The third problem is the most easily resolved, and I hope HBO offers him more time to create the next installment (allowing resentment to turn into anticipation again). I have little trouble believing he would gratefully accept the breathing room. As others have noted, an anthology with different characters and locations each season does not need to be rushed into production. The second problem has been the most cited, and Pizzolatto's response will be really, really telling - probably the most important factor in whether he is able to bounce back or simply become an M. Night Shyamalan-esque punchline. Most importantly, the next season needs one single director (arguably much more than a co-writer) and I would imagine HBO would love for Pizzolatto to accept help, despite his stubborn desire to be the sole showrunner. This has been discussed ad nauseum and the ball is in his court now. But it's the first problem that intrigues me the most because I think it was a strength as well as a flaw of season 2. If Pizzolatto can learn from season 2's mistakes, while continuing to push against his own limitations - instead of retreating into the limited but efficient prowess of season 1 - he can create a work which avoids the drawbacks of both seasons.

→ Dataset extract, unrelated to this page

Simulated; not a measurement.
{"material": "amorphous SiO₂/largely crystalline HfO₂ with an oxide layer of 75% Be and 25% Tb", "family": "dipole layers between amorphous silica and largely crystalline hafnia", "design": {"dopant": "Be", "codopant": "Tb", "share": 25}, "added_cations_1e14_per_cm2": {"Be": 5.44, "Tb": 1.81}, "method": "Learned potentials made this structure. NEP89 quenched the two films, and PET-MAD relaxed them, and then, with every mass set to 25 u, melted the middle of the stack at 5000 K, held it at 3200 K for 4.5 ps, cooled it to 1400 K in 9 ps and then to 100 K, and relaxed it. r²SCAN in our DFT code at 500 eV (PAW, Γ point, dipole correction) then relaxed it for up to 12 steps, towards 0.12 eV/Å. Atoms tagged 0 stayed where the potentials put them, and those tagged 2 moved as one body. The undoped stacks' and crystalline oxides' values were calculated beforehand in our DFT code, with the same PAW files. A threshold shift is the vacuum step of a blank, which is the same stack with a layer of HfO₂, less this stack's. The learned potential is poor for open 4f shells, so it melted Y in place of Tb, and only the DFT relaxation tells the two apart. There Tb is trivalent, with its 4f electrons held in the core, so their levels are left out of the gap.", "check_against_measurements": "This method missed its check: for six elements, differences between mean shifts were 0.32 V off, where 0.25 was allowed and predicting no change gives 0.44. That supports a large change's direction, and not its size. The other quantities are unchecked. No measured shift was compared for Be. No measured shift was compared for Tb.", "limits": "There is no silicon channel, gate metal or fixed charge, and the layer was put at the interface by hand. The potentials have no explicit long-range electrostatics. PET-MAD's energies favour large dipoles more than r²SCAN's do, so it probably exaggerates differences between layers. The slab's free faces can set its gap. The melt's height is fixed by an assumed volume for each oxide, which the added thickness mostly repeats.", "note": "This is one small glass. Its step scatters from glass to glass by 0.6 to 1.2 V, depending on the layer, so only the mean of many is a prediction. A state's shares are as our DFT code divides it among the atoms, and another division would give other shares.", "caution": "Some of these results are doubtful; see the notes after them.", "zero_of_the_shifts": "The blank only adds HfO₂ to HfO₂, which should shift nothing, yet its vacuum step lies 0.26 ± 0.05 V from that of the stack with no layer, for an unknown cause. So the zero of these shifts is unsure by about that much, and those from the blank were mostly more negative than the measured ones. This layer's mean shift is negative from the blank and positive from the stack with no layer, so the calculation doesn't show which way it moves a threshold.", "threshold_shift_of_all_cells_V": {"mean": -0.131, "standard_error": 0.073, "cells": 128, "mean_from_the_stack_with_no_layer": 0.133}, "r2SCAN": {"vacuum_step_hafnia_less_silica_eV": -2.071, "slab_gap_eV": 3.78, "highest_filled_state_shares": {"O": 0.94, "Si": 0.02, "Hf": 0.0, "Be": 0.04, "Tb": 0.0}, "lowest_empty_state_shares": {"O": 0.39, "Si": 0.0, "Hf": 0.6, "Be": 0.0, "Tb": 0.0}, "threshold_shift_V": 0.795, "largest_force_left_eV_per_angstrom": 0.077, "dopants": {"Be": {"effective_coordination_number": 2.89, "oxygen_bond_angstrom": 1.551, "share_of_its_oxygens_on_Si": 0.69, "share_of_its_oxygens_on_Hf": 0.5}, "Tb": {"effective_coordination_number": 6.29, "oxygen_bond_angstrom": 2.316, "share_of_its_oxygens_on_Si": 0.18, "share_of_its_oxygens_on_Hf": 1.0}}, "Si_O_Si_bridges": 40, "oxygens_on_one_Si": 16, "O_O_bonds": 0}, "structure_from_the_learned_potentials": {"cell_angstrom": [10.5, 10.5, 28.0], "elements": "O O O O O O Si O Si Si Si O O O O O Si Si Si O O O O O O Si Si Si O O O Si O O O O Si O O O O Si O O O O Si Si O O Si Si O O Si O O O O O Si Si Si Si O O O Si O O O Si O O Hf O O Hf Hf Hf O O O Hf O O O O Hf O O O Hf O O Hf O O O O Hf O Hf O O Hf O O O O O O Hf Hf Hf O Hf Hf O O O Hf Hf O Hf O O O Hf O Hf O O O O O O O O Hf Hf O O Hf O O Be O Be O O Be Be O O Be Tb O Tb Be O", "tags": "01000110010010111010110110011101111010000110111101110000110000011010101022221112112112212212212122211122122221112211111112221112121121212122221111111111111111111", "positions_angstrom": [[2.609, 7.785, 8.228], [9.181, 6.57, 11.912], [5.663, 5.964, 8.445], [4.306, 8.141, 6.28], [8.296, 1.01, 6.116], [7.079, 4.996, 12.304], [9.016, 2.507, 10.947], [8.242, 5.737, 7.44], [5.286, 4.387, 8.378], [1.102, 6.063, 14.069], [10.488, 8.053, 6.394], [6.395, 3.799, 7.369], [2.576, 8.805, 13.548], [2.153, 3.563, 5.66], [5.375, 3.884, 9.892], [1.158, 9.733, 9.527], [6.212, 4.001, 13.256], [8.825, 5.439, 5.953], [1.25, 8.13, 9.101], [3.838, 4.085, 7.716], [5.003, 1.38, 10.154], [4.962, 4.687, 14.014], [0.274, 1.742, 5.949], [7.483, 2.419, 10.466], [7.605, 0.255, 12.332], [6.728, 1.001, 6.446], [0.624, 3.317, 6.194], [5.269, 8.299, 15.268], [7.7, 6.933, 9.744], [9.697, 0.931, 10.706], [6.477, 1.127, 8.074], [5.684, 0.26, 9.204], [0.059, 5.026, 14.743], [6.475, 9.86, 10.288], [2.728, 0.845, 13.888], [6.797, 8.0, 7.464], [0.879, 3.492, 9.36], [1.538, 8.068, 5.876], [9.853, 0.628, 8.144], [2.889, 5.972, 6.204], [6.051, 10.086, 6.022], [4.013, 5.95, 13.563], [1.296, 1.89, 9.485], [4.785, 4.361, 5.3], [4.896, 10.01, 12.542], [1.834, 4.46, 10.175], [3.638, 10.019, 13.68], [0.331, 0.602, 9.429], [9.567, 6.902, 5.656], [9.864, 3.524, 10.051], [6.361, 9.707, 11.92], [8.158, 7.625, 11.128], [9.976, 4.324, 5.624], [4.895, 9.647, 8.344], [7.15, 6.618, 8.257], [6.222, 2.207, 5.462], [3.565, 5.828, 12.045], [1.092, 7.224, 10.399], [7.487, 4.775, 5.19], [0.604, 3.731, 7.748], [3.409, 4.463, 6.182], [5.507, 8.925, 7.026], [6.265, 3.812, 5.749], [5.877, 2.626, 10.742], [4.894, 7.217, 14.126], [0.049, 7.833, 8.045], [9.184, 2.784, 12.538], [2.859, 7.511, 6.644], [1.014, 5.793, 12.453], [9.984, 9.557, 6.044], [9.091, 8.906, 10.856], [9.77, 0.587, 6.537], [8.877, 3.561, 20.796], [1.884, 8.812, 20.802], [7.127, 10.225, 21.281], [3.627, 1.166, 22.81], [0.138, 4.26, 19.005], [0.119, 0.544, 16.991], [2.061, 3.31, 18.653], [5.379, 2.312, 22.384], [0.478, 7.536, 14.553], [3.93, 2.211, 18.528], [3.632, 8.857, 22.761], [8.861, 8.292, 15.117], [2.661, 5.912, 14.549], [1.88, 6.09, 20.993], [7.13, 6.416, 22.805], [1.919, 7.282, 17.106], [7.129, 4.975, 21.279], [1.88, 3.562, 20.798], [9.304, 9.827, 13.981], [5.382, 3.559, 20.797], [3.628, 10.224, 21.284], [5.242, 4.931, 17.118], [8.879, 8.81, 20.799], [8.757, 4.963, 13.423], [0.13, 6.416, 22.807], [5.377, 0.838, 20.995], [7.129, 1.167, 22.805], [7.429, 3.62, 14.314], [8.725, 1.225, 14.034], [0.102, 7.296, 19.027], [8.878, 2.313, 22.38], [3.63, 3.607, 22.755], [3.694, 7.43, 18.985], [1.881, 7.561, 22.385], [1.879, 0.839, 20.994], [0.128, 1.167, 22.808], [3.631, 6.414, 22.806], [9.128, 1.672, 17.804], [8.735, 4.605, 17.073], [3.622, 4.77, 19.181], [0.129, 10.226, 21.283], [3.629, 4.975, 21.279], [8.893, 8.45, 18.615], [8.879, 9.723, 16.907], [5.381, 3.67, 18.683], [3.541, 6.081, 17.462], [7.117, 4.722, 19.205], [9.122, 7.281, 16.902], [1.44, 1.732, 17.737], [5.38, 7.562, 22.381], [1.879, 2.312, 22.383], [0.128, 8.858, 22.758], [5.359, 8.693, 18.649], [3.477, 10.008, 19.119], [6.814, 2.362, 18.245], [8.879, 0.836, 20.993], [1.775, 8.413, 18.765], [5.377, 8.81, 20.796], [7.288, 0.64, 17.331], [7.294, 9.94, 19.137], [5.38, 6.087, 20.99], [7.412, 1.063, 15.422], [7.126, 8.858, 22.755], [4.534, 9.702, 15.034], [7.129, 3.609, 22.757], [4.862, 7.642, 16.739], [0.126, 3.609, 22.754], [0.129, 4.977, 21.28], [8.88, 7.562, 22.384], [8.88, 6.089, 20.993], [0.253, 9.87, 18.823], [8.691, 3.454, 18.634], [5.653, 2.771, 12.335], [1.249, 9.918, 15.657], [1.499, 8.752, 14.62], [5.344, 10.472, 17.583], [4.132, 0.684, 18.306], [6.932, 8.172, 12.108], [2.13, 4.602, 17.149], [0.194, 6.715, 11.488], [2.259, 5.425, 11.327], [6.87, 8.469, 15.471], [0.006, 1.484, 15.04], [8.779, 10.263, 11.332], [7.146, 6.055, 16.694], [7.019, 7.51, 18.452], [0.177, 5.718, 17.14], [1.423, 0.729, 14.674], [8.178, 6.414, 14.616]]}, "structure_after_r2SCAN": {"cell_angstrom": [10.5, 10.5, 28.0], "elements": "O O O O O O Si O Si Si Si O O O O O Si Si Si O O O O O O Si Si Si O O O Si O O O O Si O O O O Si O O O O Si Si O O Si Si O O Si O O O O O Si Si Si Si O O O Si O O O Si O O Hf O O Hf Hf Hf O O O Hf O O O O Hf O O O Hf O O Hf O O O O Hf O Hf O O Hf O O O O O O Hf Hf Hf O Hf Hf O O O Hf Hf O Hf O O O Hf O Hf O O O O O O O O Hf Hf O O Hf O O Be O Be O O Be Be O O Be Tb O Tb Be O", "tags": "01000110010010111010110110011101111010000110111101110000110000011010101022221112112112212212212122211122122221112211111112221112121121212122221111111111111111111", "positions_angstrom": [[2.609, 7.785, 8.228], [9.342, 6.429, 11.781], [5.663, 5.964, 8.445], [4.306, 8.141, 6.28], [8.296, 1.01, 6.116], [7.278, 4.744, 12.116], [9.102, 2.386, 10.911], [8.242, 5.737, 7.44], [5.286, 4.387, 8.378], [1.306, 5.804, 13.882], [10.488, 8.053, 6.394], [6.395, 3.799, 7.369], [2.79, 8.572, 13.256], [2.153, 3.563, 5.66], [5.443, 3.798, 9.866], [1.233, 9.715, 9.482], [6.389, 3.88, 13.178], [8.825, 5.439, 5.953], [1.265, 8.113, 9.086], [3.838, 4.085, 7.716], [5.077, 1.288, 10.196], [5.103, 4.56, 13.861], [0.274, 1.742, 5.949], [7.588, 2.311, 10.396], [7.826, 0.104, 12.241], [6.728, 1.001, 6.446], [0.624, 3.317, 6.194], [5.538, 7.998, 15.069], [7.758, 6.843, 9.717], [9.827, 0.85, 10.67], [6.477, 1.127, 8.074], [5.743, 0.21, 9.198], [0.271, 4.762, 14.554], [6.625, 9.792, 10.203], [2.986, 0.598, 13.8], [6.797, 8.0, 7.464], [0.954, 3.434, 9.312], [1.538, 8.068, 5.876], [9.853, 0.628, 8.144], [2.889, 5.972, 6.204], [6.051, 10.086, 6.022], [4.206, 5.821, 13.327], [1.386, 1.843, 9.387], [4.785, 4.361, 5.3], [5.128, 9.86, 12.48], [1.975, 4.39, 10.03], [3.853, 9.758, 13.556], [0.41, 0.57, 9.362], [9.567, 6.902, 5.656], [9.984, 3.455, 10.109], [6.567, 9.586, 11.831], [8.335, 7.524, 11.039], [9.976, 4.324, 5.624], [4.895, 9.647, 8.344], [7.15, 6.618, 8.257], [6.222, 2.207, 5.462], [3.748, 5.685, 11.82], [1.187, 7.194, 10.371], [7.487, 4.775, 5.19], [0.604, 3.731, 7.748], [3.409, 4.463, 6.182], [5.507, 8.925, 7.026], [6.265, 3.812, 5.749], [5.984, 2.542, 10.705], [5.154, 7.062, 13.803], [0.049, 7.833, 8.045], [9.279, 2.611, 12.521], [2.859, 7.511, 6.644], [1.164, 5.537, 12.272], [9.984, 9.557, 6.044], [9.26, 8.79, 10.71], [9.77, 0.587, 6.537], [9.22, 2.861, 20.543], [2.227, 8.112, 20.55], [7.471, 9.525, 21.029], [3.971, 0.466, 22.557], [0.481, 3.651, 18.783], [0.444, -0.012, 16.858], [2.41, 2.731, 18.405], [5.722, 1.613, 22.131], [0.676, 7.274, 14.281], [4.263, 1.587, 18.283], [3.976, 8.157, 22.508], [9.102, 7.964, 14.932], [2.871, 5.72, 14.325], [2.224, 5.39, 20.741], [7.473, 5.716, 22.553], [2.26, 6.71, 16.846], [7.472, 4.275, 21.027], [2.223, 2.862, 20.546], [9.586, 9.506, 13.791], [5.726, 2.859, 20.544], [3.972, 9.525, 21.032], [5.569, 4.318, 16.87], [9.222, 8.11, 20.547], [8.977, 4.778, 13.166], [0.474, 5.716, 22.555], [5.721, 0.138, 20.743], [7.473, 0.467, 22.553], [7.547, 3.698, 14.338], [9.084, 0.896, 13.915], [0.432, 6.671, 18.749], [9.222, 1.613, 22.128], [3.974, 2.908, 22.502], [4.052, 6.785, 18.705], [2.225, 6.861, 22.133], [2.223, 0.14, 20.742], [0.472, 0.468, 22.555], [3.974, 5.714, 22.553], [9.432, 1.022, 17.673], [9.104, 3.949, 16.822], [3.963, 4.147, 18.924], [0.473, 9.526, 21.031], [3.973, 4.275, 21.027], [9.199, 7.794, 18.358], [9.216, 9.16, 16.702], [5.712, 3.038, 18.421], [3.892, 5.479, 17.158], [7.451, 4.067, 18.959], [9.406, 6.707, 16.611], [1.802, 1.112, 17.587], [5.723, 6.862, 22.129], [2.223, 1.612, 22.131], [0.472, 8.158, 22.506], [5.722, 8.036, 18.388], [3.787, 9.364, 18.87], [7.136, 1.726, 18.011], [9.222, 0.137, 20.74], [2.135, 7.798, 18.509], [5.721, 8.11, 20.544], [7.581, 0.019, 17.079], [7.629, 9.269, 18.888], [5.723, 5.387, 20.738], [7.777, 0.8, 15.279], [7.47, 8.158, 22.503], [4.648, 9.335, 14.946], [7.473, 2.909, 22.505], [5.213, 7.096, 16.431], [0.47, 2.909, 22.502], [0.472, 4.277, 21.028], [9.223, 6.862, 22.132], [9.224, 5.389, 20.741], [0.595, 9.239, 18.604], [9.019, 2.825, 18.401], [5.836, 2.614, 12.317], [1.543, 9.513, 15.44], [1.719, 8.454, 14.315], [5.668, 9.855, 17.388], [4.439, 0.057, 18.074], [7.138, 8.06, 12.033], [2.471, 4.018, 16.887], [0.35, 6.548, 11.39], [2.424, 5.276, 11.18], [7.109, 8.382, 15.269], [0.32, 1.128, 14.958], [8.953, 10.132, 11.217], [7.508, 5.329, 16.313], [7.343, 6.845, 18.173], [0.499, 5.153, 16.94], [1.708, 0.413, 14.582], [8.336, 6.198, 14.35]]}, "notes_on_the_results": {"known_limit": "Where our DFT code holds a lanthanide's 4f shell in the core, it uses pslibrary's PAW files with an added f projector. That projector was set by agreement with VASP, so a repeat in VASP isn't wholly independent. "}, "run_times": ["melt and quench of 2 cells with the learned potential PET-MAD, 64 runs (161 atoms): 2,638 to 6,477 s each on 4 vCPUs (AMD EPYC, Intel Xeon).", "r²SCAN relaxation in our DFT code, 128 runs (161 atoms): 132 to 972 s each on 16 vCPUs (AMD EPYC, Intel Xeon).", "HSE06 single point in our DFT code, 4 runs (161 atoms): 801 to 875 s each on 16 vCPUs (AMD EPYC, Intel Xeon)."]}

If season 2 has reneged the guarantee (which I assumed going in) that any season of True Detective will at least be consistently entertaining, it has also opened up the possibility (which didn't seem to exist after season 1's pat finale) that True Detective can be something more than just entertaining. Now it's up to Pizzolatto: does he end up like Ray Velcoro and Frank Semyon, doomed by their stubborn go-it-alone ethos and insecurity-masked-as-bravado, or like Jordan Semyon and Ani Bezzerides, retreating to regroup before striking back, driven by a determination that the world we deserve is only as good or bad as we choose to make it. I wish him well.